With her husband's death in a car accident and after ten months recovering from her injuries and drug addiction, Julienne had no choice but to fall in with Tyler's family's plans for her. Her beauty and career as a supermodel destroyed, she has no where else to turn. Even as her growing psychic gifts foreshadow danger, Julienne finds herself at the family estate with great-grandmother Anlese and cousin Morgan Saint-Evanston.
Immediately upon her arrival at the airport, Julienne begins her humorous conflict with Morgan. Their sparring and brittle humor brings a welcome counterpoint to this dark tale. Morgan is a wizard and an assassin who's renounced his powers but is immortal. Renouncing one's powers isn't enough, however; a wizard may walk away from magic, but magic, especially dark magic, doesn't allow itself to be scorned forever.
Although Morgan doesn't age, the centuries still bring about a horrifying, long disintegration. Julienne brings danger to him, arousing emotions he thought dead. As All Hallow's Eve rapidly approaches and he must leave the ancestral home, Julienne learns the true nature of the man she's falling in love with, and the dangers posed by both Darkside and the Dragon itself.

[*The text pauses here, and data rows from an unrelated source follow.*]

## AlGa<sub>3</sub>Sm<sub>4</sub>Sr<sub>4</sub>O<sub>16</sub> (space group Cm, No. 8)
rev-vdW-DF2 results
density: 6.67 g/cm³
energy above competing phases: 23 meV/atom

## CrICl (space group Pmmn, No. 59)
r²SCAN+rVV10 results
density: 4.08 g/cm³
energy above competing phases: 46 meV/atom
cohesive energy: 3.15 eV/atom

## LiZr2N3 (space group C2/c)
r2SCAN results
density: 5.47 g/cm³
energy above competing phases: 18 meV/atom
cohesive energy: 6.23 eV/atom

## C4H (space group P-3m1)
r²SCAN+rVV10 results
density: 2.75 g/cm³
energy above competing phases: 61 meV/atom
cohesive energy: 6.64 eV/atom

## HgFeTi<sub>2</sub> (space group P4/nmm, No. 129)
r2SCAN results
density: 8.96 g/cm³
energy above competing phases: 92 meV/atom
cohesive energy: 3.71 eV/atom
states at Fermi level: 0.73 per eV per atom

## Y<sub>2</sub>CaSb<sub>3</sub> (space group Immm, No. 71)
r2SCAN results
density: 5.25 g/cm³
energy above competing phases: 71 meV/atom
cohesive energy: 4.22 eV/atom
states at Fermi level: 0.47 per eV per atom

## CuAl (space group P213)
r2SCAN results
density: 5.65 g/cm³
energy above competing phases: 72 meV/atom
cohesive energy: 3.91 eV/atom
states at Fermi level: 0.24 per eV per atom
experimental value: CuAl (body-centered orthorhombic): density = 5.13 g/cm³

## Rh<sub>2</sub>CoTi (space group P4/mmm, No. 123)
r2SCAN results
density: 9.59 g/cm³
energy above competing phases: 49 meV/atom
cohesive energy: 5.61 eV/atom
states at Fermi level: 0.57 per eV per atom

## YHfPd6 (space group P63/mmc)
r2SCAN results
density: 11.43 g/cm³
energy above competing phases: 28 meV/atom
cohesive energy: 5.26 eV/atom
states at Fermi level: 0.17 per eV per atom

## Ac2O3 (space group P21/m)
r²SCAN+rVV10 results
density: 9.44 g/cm³
energy above competing phases: 98 meV/atom
cohesive energy: 6.78 eV/atom
experimental value: Ac2O3 (P-3m1): density = 9.19 g/cm³ (printed as specific gravity)

## In<sub>2</sub>PtPd (space group Fm-3m, No. 225)
r2SCAN results
density: 12.56 g/cm³
energy above competing phases: 60 meV/atom
cohesive energy: 4.19 eV/atom
states at Fermi level: 0.31 per eV per atom

## Ir<sub>3</sub>Cr (space group Pm-3m, No. 221)
r2SCAN results
density: 18.93 g/cm³
energy above competing phases: -38 meV/atom
cohesive energy: 6.46 eV/atom
states at Fermi level: 0.70 per eV per atom

## ZnCd<sub>2</sub>CaO<sub>4</sub> (space group R-3m, No. 166)
r2SCAN results
density: 6.65 g/cm³
energy above competing phases: 71 meV/atom
cohesive energy: 3.90 eV/atom

## Ta<sub>2</sub>Ba<sub>3</sub>S<sub>6</sub> (space group Pm, No. 6), spin polarization neglected
r²SCAN+rVV10 results
density: 5.24 g/cm³
cohesive energy: 5.57 eV/atom
states at Fermi level: 0.11 per eV per atom

## ZrPt7 (space group Fm-3m)
r2SCAN results
density: 19.12 g/cm³
energy above competing phases: 81 meV/atom
cohesive energy: 6.20 eV/atom
states at Fermi level: 1.04 per eV per atom

## Ba3BiO5 (space group P21)
r²SCAN+rVV10 results
density: 6.62 g/cm³
energy above competing phases: 34 meV/atom
cohesive energy: 4.97 eV/atom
First-principles data

BaTh2O2N2 (R-3m) / r2SCAN+rVV10 / ΔHf -2.65 eV atom⁻¹
H3AsO4 (P1), no spin / r2SCAN+rVV10 / ΔHf -1.14 eV atom⁻¹ [observed: H3AsO4 (phase not stated): formation enthalpy -906.3 kJ/mol (298 K)]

Computed values

formula, symmetry, case, theory, remark, result
Hf2TaMn3, P-3m1, "double counting: fixed, bands: r2scan, kelvin: 600", "r²SCAN+DMFT at 600 K with a fixed double counting, paramagnetic, with an assumed rate for phonons", with mostly assumed scattering, DMFT resistivity at 600 K 24 μΩ·cm; paramagnetic DMFT Seebeck coefficient at 600 K -1 μV/K
Mn14FeGa, Cmmm, -, "r²SCAN+DMFT at 600 K with a fixed double counting, paramagnetic, with an assumed rate for phonons", -, DMFT resistivity at 600 K 131 μΩ·cm; Seebeck coefficient S at T = 600 K from dynamical mean-field theory -4.3 μV/K
FeCoP, Pnma, -, "r²SCAN+DMFT at 600 K with a fixed double counting, paramagnetic, with an assumed rate for phonons", -, DMFT resistivity at 600 K 197 μΩ·cm
Mn2FeB2, P4/mbm, -, "r²SCAN+DMFT at 600 K with a fixed double counting, paramagnetic, with an assumed rate for phonons", -, DMFT resistivity at 600 K 88 μΩ·cm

Calculated properties

crystal	method	remark	energy of mixing from Si and Sn in the Fd-3m structure [meV/atom]
zincblende Sn$_{0.5}$Si$_{0.5}$	GGA-PBEsol	doubtful: it includes the strain energy of another functional's geometry	140.1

DARKSIDE: OF MAGIC SCORNED is sharp, crisp story telling at it's best. Despite the bleak overtones, the novel is riveting and impossible to put down. As the tension builds, the reader transitions right along with Julienne from the mortal to the fantastic, completely lost in the tale. Indeed, the complexity created between the human world and the immortal, the tangled relationships, distrust and betrayals combine in a breathtaking depth. Masterful. If you read only one fantasy novel this year, make it this one! I highly recommend it!